China allows NYSE and Nasdaq to open formal business offices
The NYSE is home to 31 companies based in Hong Kong, China and Taiwan
BEIJING » China has agreed to allow the Nasdaq Stock Market and the New York Stock Exchange to open formal business offices in China, Finance Minister Jin Renqing announced yesterday.
Jin did not give a timetable for opening the offices or any other details. The announcement came after two days of high-level talks with U.S. officials.
Dozens of Chinese companies have listed shares on the Nasdaq and NYSE Group Inc.'s New York Stock Exchange, and both are eager for business as China's economy booms.
The Nasdaq Stock Market Inc. has a representative office in Beijing but that status restricts the scope of its activities, barring companies from doing such things as signing contracts. The New York Stock Exchange has a memorandum of understanding with the Shanghai stock exchange, cooperating on listings and technology.

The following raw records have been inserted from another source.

First-principles data

[optB88-vdW] MgSe in P42/mnm: volume = 28.3 Å³/atom
[HSE06] monoclinic NaICl2 in C2/c: volume = 32.1 Å³/atom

Calculated properties

According to DFT-LDA, tetragonal Zr₄N₅(100) (I4/m) (14.4 Å slab) has an electron work function of 2.81 eV.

DFT results

1. Fe2GaSb [P21], -0.8% biaxial strain in the (001) plane: PBE longest Sb bond length in the first coordination shell 3.115 Å, relative change in the (001) interplanar spacing 0.699 %
2. Mg<sub>4</sub>CdS<sub>5</sub> [R3m]: PBEsol D<sub>calc</sub> 2.673 g/cm³, average nearest-neighbor distance 2.453 Å, cell parameter a 4.036 Å, c-axis length 48.89 Å, mean bond length between the Mg site and its 4 nearest neighbours 2.451 Å
3. BiMnS<sub>2</sub>Cl [C2/m], biaxially strained by +1% in the (001) plane: SCAN net magnetization 1.0 μ_B/atom
4. TaWSeTe<sub>3</sub> [P3m1]: r²SCAN density of states N(E) averaged over approximately E<sub>F</sub> ± 0.2 eV 0.526 states/eV per atom
5. ZnSiN2 [P-6m2]: r²SCAN+rVV10 E<sub>form</sub> 0.3 eV/atom
6. MgZnTi2O6 [R3], +1% biaxial strain in the (0001) plane, other dimensions held: PBE total energy per atom referenced to zero strain 2.575 meV per atom, average in-plane stress (tensile positive) 4.347 GPa
7. Cs2PbSnCl6 [P4/m], -1% uniaxial strain along [110]: PBEsol calculated smallest direct gap 1.256 eV
8. Nb2AlC MAX phase [P63/mmc], at 6 GPa: PBEsol density of states N(E) averaged over approximately E<sub>F</sub> ± 0.2 eV 0.386 states/eV per atom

The announcement came as U.S. Treasury Secretary Henry Paulson and other officials visited China for high-level talks aimed at strengthening shaky relations.
The American and Chinese delegations announced agreements to cooperate more closely to promote trade, open markets, protect the environment and develop cleaner energy sources.

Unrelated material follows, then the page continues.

DFT (PBEsol) predicts that Sc3GeS2 in Immm, no. 71 has a calculated band-gap energy of 0.0 eV.
r2SCAN+D4 predicts that Sc4GeTe4 in P-3m1, no. 164 has an enthalpy of formation of -1.3 eV per atom.
r2SCAN+U gives the sodium cobalt fluoride Na5Co3F12 in P-62m, no. 189 a bulk modulus K of 56 GPa.
HSE06 hybrid DFT predicts that InGeS3 in R-3, no. 148 has a calculated Eg (direct) of 2.71 eV.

Last month, NYSE Group Chief Executive John Thain traveled to China in a bid to drum up more business for the exchange. The NYSE is currently home to 31 companies based in China, Hong Kong, Taiwan.
Thain has targeted Asia as the next stop in expanding the exchange, after it closes its $13.7 billion acquisition of Paris-based Euronext NV. Shareholders from both exchange operators will vote on the deal next week.
NYSE Group shares fell 35 cents to close at $98.05 on the NYSE, while Nasdaq shares gained 25 cents to finish at $35.55 on the Nasdaq.